Trump signed an executive order directing the government to build a national voter list and restrict who gets a mail-in ballot. Legal experts say he can't do any of it.

Background

Trump signed an executive order Tuesday directing DHS and the Social Security Administration to create verified citizen voter lists for every state. The USPS would only deliver mail-in ballots to voters on those lists, in tracked envelopes with unique barcodes. States that don't comply face losing federal funding. Legal experts say the order is "almost certain" to face court challenges.

1. This Protects the Vote (Trump, House Republicans, SAVE Act Supporters)

You can't have election integrity if you're mailing ballots to people who aren't verified citizens. This is common sense — and it's what voters elected Trump to do.

Trump has been warning Republicans for months: pass the SAVE Act or lose the midterms. The House approved the bill in February, but the Senate stalled. The executive order is Trump forcing the issue — if Congress won't act, the executive branch will build the infrastructure to verify who's eligible and ensure only those voters get ballots.

The mechanics are straightforward. DHS and SSA create verified citizen lists within 90 days. States get updated lists 60 days before elections. USPS delivers ballots only to verified voters, in tracked envelopes with unique barcodes. AG Pam Bondi is directed to prioritize prosecuting anyone who sends ballots to ineligible voters.

Supporters say this is what secure elections look like. The order doesn't ban mail-in voting — it ensures the people receiving ballots are verified citizens. Trump framed it as protecting legitimate voters from being diluted by fraud.

Mail-in voting fraud is 0.000043% of ballots cast. This isn't about fraud. It's about building a government list of who's allowed to vote — seven months before a midterm election.

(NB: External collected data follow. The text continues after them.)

Computed values

## Al7Sb5As2 [#160], biaxially strained by +1% in the (0001) plane
TASK results
harmonic mean of the directional hole effective masses: 0.297 mₑ

## SrMnSeO6 [#149]
GGA-PBEsol results
harmonic mean of the directional hole effective masses: 3.273 mₑ
arithmetic mean of the Voigt and Reuss shear moduli: 55.57 GPa
VRH-averaged elastic modulus E: 143.7 GPa
elastic modulus C11: 250.6 GPa
elastic modulus C12: 108.9 GPa
elastic modulus C13: 61.41 GPa

## Li2N2C2SO [#6]
rev-vdW-DF2 results
remark: doubtful
harmonic mean of the directional hole effective masses: 1.032 mₑ

## CS2 [#64], at p = 4 GPa
rVV10 results
remark: doubtful
harmonic mean of the directional hole effective masses: 0.753 mₑ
| Crystal | Space group | measured | Functional | Bulk elastic modulus [GPa] |
|---|---|---|---|---|
| Na3LiTeO5 | P-1, triclinic | - | r²SCAN+rVV10 | 67 |
| Ga2GeO5 | Pnnm, orthorhombic | - | r2SCAN | 132 |
| Zr3PtC | Cmcm, orthorhombic | - | r²SCAN+rVV10 | 168 |
| CoCu3Al4 | Im-3m | - | r2SCAN | 153 |
| 1T-MnSe2 | - | MnSe2 (Pa-3): bulk modulus 56.1 GPa (powder, synchrotron X-ray diffraction in a diamond-anvil cell) | r2SCAN | 23 |
| Sr3Pd3In | Cmcm | - | r2SCAN | 49 |
| Sr2CrMoO6 | I4/m, tetragonal | - | r2SCAN | 180 |
| ordered Ga0.5Al0.5Sb | P-4m2, tetragonal | - | r²SCAN+rVV10 | 57 |
| SrCo12O19 | P63/mmc, hexagonal | - | r2SCAN | 228 |
| NaPr3Te4 | Pm-3m, cubic | - | r²SCAN+rVV10 | 55 |
| sulvanite Cu3NbSe4 | - | - | r²SCAN+rVV10 | 42 |
| Zn3Al24O40 | Cm, monoclinic | - | r2SCAN | 202 |
| orthorhombic CaTiO3 | Pnma | bulk modulus 177 GPa (perovskite, adiabatic) | r²SCAN+U | 190 |
| La2Fe2Si2C | C2/m | - | r2SCAN | 80 |
| Fe15Pt40In | P1 | - | r2SCAN | 228 |
| YMn2B6 | Immm, orthorhombic | - | r2SCAN | 207 |
| PdAu7 | Fm-3m, cubic | - | r²SCAN+rVV10 | 171 |
| NiIrSi | Pnma | - | r2SCAN | 250 |
| PdSc7B24O48 | P1 | - | r2SCAN | 43 |
| AlTiN2 | R-3m | - | LDA | 294 |
| FeCo5Ge3 | P63/mcm, hexagonal | - | r2SCAN | 188 |
| CuBSeS | I212121, orthorhombic | - | r2SCAN | 109 |
| MgScAlO4 | R3m, rhombohedral | MgScAlO4 (rhombohedral YbFe2O4-type layered, R-3m): bulk modulus 143 GPa (300 K, high-pressure synchrotron powder XRD) | r2SCAN | 180 |
| K2Ag2SnTe4 | Fmm2, orthorhombic | - | r²SCAN+rVV10 | 26 |
| ordered Zr0.25Ti0.75O2 | Cmmm, orthorhombic | - | r²SCAN+U | 227 |
| VCr2B4 | Immm, orthorhombic | - | r2SCAN | 226 |
| LaIn2Bi | P4/mmm | - | r²SCAN+rVV10 | 55 |
| Cs2AgNbSe4 | Fddd, orthorhombic | - | r²SCAN+rVV10 | 18 |
| CuMg2AlSe4 | I-42m, tetragonal | - | r2SCAN | 58 |
| BaCd2Sb2 | P-3m1, trigonal | - | r²SCAN+rVV10 | 43 |
| wurtzite ZnSe | P63mc, hexagonal | ZnSe (F-43m): bulk modulus 64 GPa | r2SCAN | 65 |
| Cu3Au-type TaIr3 | - | - | r2SCAN | 351 |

DFT results

tetragonal ordered BeSe0.5Te0.5 (space group No. 122), Bi substitutional on Te, 1/16 substitution by DFT (r2SCAN) => total magnetic moment per cell 1 μB, highest spin moment of any atom 0.185 μB
tetragonal BeCdO2 (space group No. 122), N substitutional on O, dopant: N, 5% by r²SCAN+D3(BJ) => total magnetic moment per cell 1 μB, highest spin moment of any atom 0.532 μB
rhombohedral Y3ScO6 (space group No. 148), Au substitutional on Sc (site 1 of 2), 1/4 substitution by MGGAC => total magnetic moment per cell 2.001 μB, highest spin moment of any atom 0.961 μB
sellaite (MgF2), O substitutional on F, dopant: O, 3.12% by DFT (r2SCAN) => total magnetic moment per cell 1 μB, highest spin moment of any atom 0.806 μB
MnPt2Se6, neutral Se-on-Pt antisite in a sheet, 27-atom cell by DFT-PBEsol => total magnetic moment per cell 9 μB, highest spin moment of any atom 2.998 μB
rutile VO2 (space group P42/mnm), Si substituting for O, 6.25% Si by hybrid DFT (HSE06) (remark: doubtful: the cell's symmetry or starting geometry may have kept it from a lower structure) => total magnetic moment per cell 8 μB, highest spin moment of any atom 1.449 μB
Na2HSI (space group P21/m), neutral I vacancy, 40-atom cell by DFT-PBEsol (remark: doubtful: the moment doesn't fit the electron count, so bands are partly filled on this k-mesh) => total magnetic moment per cell 0.889 μB, highest spin moment of any atom 0.014 μB
Mo3VS6Se2 (space group P-6m2), neutral H interstitial, 36-atom cell by DFT (r2SCAN) => total magnetic moment per cell 2 μB, highest spin moment of any atom 0.565 μB
trigonal SrRhCoO6 (space group No. 149), neutral O interstitial, supercell size: 27 atoms by HSE12s => total magnetic moment per cell 10 μB, highest spin moment of any atom 1.225 μB
rhombohedral Sr2YAsO6 (space group No. 148), neutral interstitial Li, supercell size: 30 atoms by DFT-PBEsol (remark: doubtful: the moment doesn't fit the electron count, so bands are partly filled on this k-mesh) => total magnetic moment per cell 0.713 μB, highest spin moment of any atom 0.160 μB
Lu2AlNbO7 (space group Cm), neutral Lu vacancy, 33-atom cell by hybrid DFT (HSE06) (remark: doubtful: two programs disagree under PBEsol) => total magnetic moment per cell 3 μB
cubic K4MnCl6 (space group No. 229), I substitutional on Cl, 1/18 substitution by DFT (r2SCAN) => total magnetic moment per cell 15 μB, highest spin moment of any atom 4.571 μB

Simulation summary

We ran r2SCAN on r2SCAN+rVV10 geometries on a slab model of the monoclinic HfO2 (001) surface (P21/c, free-standing, 6 cation layers) (2×1 cell, bare, doped with 2 Y for Hf and 1 O vacancy per 53 Å² cell, dopants in the second cation layer) (remark: not checked against measurements; includes a move of the O vacancy to the surface) and found that its solution energy (taking up bixbyite Y2O3 and giving off monoclinic HfO2) is 0.404 eV per Y and its change on doping in the vacuum-level step (face near the dopants minus far face) is -1.13 eV.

Formula & Case & Method & Remark & Result \\
\hline
a-Al$_{2}$O$_{3}$ (7.2 OH/nm²) & O atom (in a molecule with no bond to the surface; bonded to H and O; accepting an H bond from O, donating an H bond to O; one of 2 alike) of intact adsorbed H2O2, surface concentration Γ = 0.90 nm⁻² & r2SCAN+rVV10 & one small patch, and a learned potential made the glass; the surface is metastable, as it has a lower form & r(O-H) 1.00 Å; r(O-O) 1.46 Å; H···acceptor distance of the hydrogen bond accepted from O 2.17 Å; length of the hydrogen bond donated to oxygen, measured between H and the acceptor 1.63 Å; perpendicular height above the outermost heavy atom of the adsorbate-free substrate -1.0 Å \\
hydroxyl-covered monoclinic HfO$_{2}$(-111) with OH densities of 2.3 nm⁻² (terminal) and 2.3 nm⁻² (bridging) & surface O atom (bonded to 2 H and Hf; donating an H bond to Cl; 0.2 Å above the adsorbate-free surface's top heavy atom) beside intact adsorbed BCl3, surface concentration Γ = 0.76 nm⁻² & r2SCAN+rVV10 & a bond of the surface opens & r(O-H) 0.97 Å; r(O-Hf) 2.27 Å; length of the hydrogen bond donated to chlorine, measured between H and the acceptor 2.59 Å \\
α-cristobalite SiO2(101) with 2.4 OSiMe3 and 2.4 OH per nm² & O atom (in OH; bonded to H, and to C of the surface; accepting an H bond from O, donating an H bond to O) of reacted H2O2 (split into CH4O (with CH3 from the slab, with no bond to the surface) and OH (on Si)), coverage 0.61 per nm² & r2SCAN+rVV10 & one of several forms of this termination; other products may be lower & r(O-H) 0.97 Å; oxygen–carbon bond distance to the surface 1.43 Å; length of the hydrogen bond donated to oxygen, measured between H and the acceptor 1.98 Å; H···acceptor distance of the hydrogen bond accepted from O 1.75 Å; perpendicular height above the outermost heavy atom of the adsorbate-free substrate -1.0 Å \\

{"formula": "Ta2NbSi6", "sg": "No. 21", "xc": "MACE-MPA-0 (machine-learned potential)", "volume per atom [A^3/atom]": 14.5}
NbTa$_3$O$_{10}$ [#8], +1.5% biaxial strain parallel to (100); PET-OMat-S (machine-learned potential); energy relative to the unstrained cell 7.695 meV/atom; mean in-plane stress, positive in tension 5.781 GPa
anti-La2O3-type Mg$_3$Sb$_2$, +0.5% biaxial strain parallel to (11$\bar{2}$0); MS2; energy relative to the unstrained cell 0.307 meV/atom; mean in-plane stress, positive in tension 0.386 GPa
Zr$_2$HfN$_3$ [#187], -0.5% biaxial strain parallel to (0001); PET-OMAD-S (machine-learned potential); energy relative to the unstrained cell 0.948 meV/atom; mean in-plane stress, positive in tension -2.649 GPa
Mo$_2$W [#69], +1.5% axial strain in the [001] direction; PET-OMat-S (machine-learned potential); energy relative to the unstrained cell 3.333 meV/atom; uniaxial stress, positive in tension 4.450 GPa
First-principles data

Crystal & Space group & System & Theory & Remark & Result & measured \\
\hline
InGa$_3$Se$_3$S & P3m1 & Cd$_{In}$, (0001) biaxial strain ε$_∥$ = +2% (ordered-cell indexing), 1 of 4 sublattice sites & r2SCAN+rVV10 & doubtful: it includes the strain energy of another functional's geometry & substitution energy 1.10 eV & - \\
Ca2SeTe & R-3m & (11-20) surface, 4.4 Å film & hybrid DFT (HSE06) & - & electron affinity 2.29 eV & - \\
TaGeSi & P3212 & (0001) surface, 13.3 Å film & DFT (PBE) & - & density of states within about 0.2 eV of the Fermi level 0.625 states/eV per atom & - \\
C15 LaRu$_2$ & - & - & DFT (PBE) & - & formation energy -0.09 eV/atom & - \\
(100) HfSiSe surface & P4/nmm & 3.6 Å thick film & DFT (r2SCAN) & - & electron affinity 4.80 eV & - \\
MnGa & - & thin film exposing the (101) face, film thickness ~9 Å, {111}-oriented with respect to the parent cubic axes & DFT (PBE) & - & calculated band gap 0.00 eV & - \\
cubic ScN & - & neutral N$_{i}$, supercell of 54 atoms & DFT (PBEsol) & - & density of states within about 0.4 eV of the Fermi level 0.086 states/eV per atom & - \\
(10-10) LiMg$_2$ surface & P-3m1 & 10.9 Å thick film & DFT (PBE) & doubtful: it includes the strain energy of another functional's geometry & surface energy 0.68 J/m2 & - \\
BaSrF$_4$ & R-3m & - & DFT (PBE) & - & lattice constant a 4.304 Å; lattice constant c 21.02 Å; density 4.447 g/cm³; mean distance to the nearest neighbour 2.574 Å; shortest distance between two atoms 2.522 Å & - \\
(110) cubic ZnTe surface & - & 15.0 Å thick film & PW91 & doubtful: it includes the strain energy of another functional's geometry & surface energy 0.25 J/m2 & surface energy = 0.56 J/m² ((110) face, fracture energy, fracture experiments) \\
(110) InAl$_2$N$_3$ surface & Cmc2$_1$ & 4.9 Å thick film & PBE0@PBE & - & electron affinity 3.38 eV & - \\
TaSi$_3$C$_4$ & P3m1 & - & DFT (PBE) & - & lattice constant a 3.151 Å; lattice constant c 10.66 Å; density 5.676 g/cm³; mean distance to the nearest neighbour 1.928 Å; mean distance from Ta to its 4 nearest neighbours 2.079 Å & - \\
InGa2AlAsN3 & Cm & - & DFT (PBEsol) & - & volume 16.2 Å³/atom & - \\
ScRh$_3$B & R-3m & Al$_{B}$, 1 in every 7 substituted & optB88-vdW & - & density of states within about 0.4 eV of the Fermi level 0.558 states/eV per atom & - \\
BiSbS3 & R3m & sheet, 2 layers & PBE+D3(BJ) & doubtful & electron affinity 5.19 eV & - \\
Pt$_6$TiSi$_2$ & P3 & - & DFT (PBEsol) & - & density of states within about 0.4 eV of the Fermi level 0.253 states/eV per atom & - \\
(11-20) CaFCl surface & P6$_3$/mmc & 7.8 Å thick film & HSE06@PBE & - & calculated smallest direct gap 6.848 eV & - \\
ZrHf$_2$S$_6$ & - & 2D form & DFT-LDA & - & ionization energy 6.50 eV & - \\
CoP2 & P21/c & (010) surface, 11.1 Å film & r2SCAN+rVV10 & - & ionization energy 5.39 eV & - \\
(100) WGeSi surface & C2/m & 4.1 Å thick film & DFT (PBE) & - & work function 4.90 eV & - \\
WMoSi4 & - & (100) film, about 9 Å thick ({110} on the underlying tetragonal axes), with Ta for the outermost Mo & DFT (PBE) & - & density of states within about 0.2 eV of the Fermi level 0.528 states/eV per atom & - \\
CoS$_2$ & Pa-3 & Se$_{S}$, dopant: Se, 6.25% & DFT (PBEsol) & - & density of states within about 0.4 eV of the Fermi level 0.596 states/eV per atom; spin polarisation near the Fermi level 17.79 %; largest spin moment on one atom 0.750 μB & - \\
InTe & P-6m2 & 2D form, 1L nanosheet & r2SCAN+D3(BJ) & - & mean distance to the nearest neighbour 2.815 Å; height between the outermost atoms 5.549 Å; lattice constant a 4.311 Å & - \\
WMoS$_2$Se$_2$ & Cm & 2D form, 1L nanosheet & PBE+D3(BJ) & doubtful & ionization energy 5.13 eV & - \\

The fraud this is supposed to prevent barely exists. A Brookings Institution report found mail voting fraud in 0.000043% of total ballots — about four cases per 10 million. The Brennan Center's analysis of the Heritage Foundation's own fraud database found only 10 cases of in-person voter impersonation and 41 cases of noncitizen voting across the entire dataset. Oregon has seen about a dozen fraud cases since switching to universal mail voting in 2000.

Some legal experts say the order is unconstitutional on its face. The Constitution gives states — not the president — authority to run their own elections. One election law expert predicted multiple federal courts would block it quickly. A previous Trump EO on elections was already blocked by judges who ruled the president lacked constitutional authority to set voting policy.

Democracy Docket called it "a massive and unconstitutional voter suppression effort." The real concern: DHS compiling a national list of who's "eligible" to vote gives the executive branch unprecedented control over ballot access. Threatening states with federal funding cuts if they don't comply is coercion, not election integrity.

The order can't survive court challenge — the Constitution is clear on this. But Trump doesn't need it to survive. He needs the fight.

Every legal expert quoted on this predicts the same outcome: blocked. The previous voting EO was struck down. This one goes further. Federal judges have consistently held that election administration is a state function, and executive orders cannot override that. The 120-day rulemaking timeline means final rules wouldn't land until late July — leaving almost no time before November even if courts didn't intervene.

The political value is in the signing, not the implementation. Trump told Republicans they'll lose the midterms without cracking down on mail-in voting. The executive order lets him say he acted while blaming courts and Democrats when it gets blocked. The SAVE Act stalled in the Senate — this is Trump going around Congress, knowing the courts will probably stop him, but banking on the narrative.

The downstream risk is real regardless. Even if blocked, the order signals to state Republican legislatures that mail-in restrictions are a priority. States with Republican trifectas may voluntarily adopt similar verification requirements through legislation, which would face different — and potentially stronger — legal footing than an executive order.

Where This Lands

Trump wants to restrict mail-in voting before November. Legal experts say the Constitution doesn't let him. On the other hand, the political value of signing the order — and the signal it sends to Republican state legislatures — may matter more than whether courts uphold it. Where this lands depends on how quickly federal judges act, whether the SAVE Act ever passes the Senate, and whether states decide to build their own verification systems without waiting for Washington.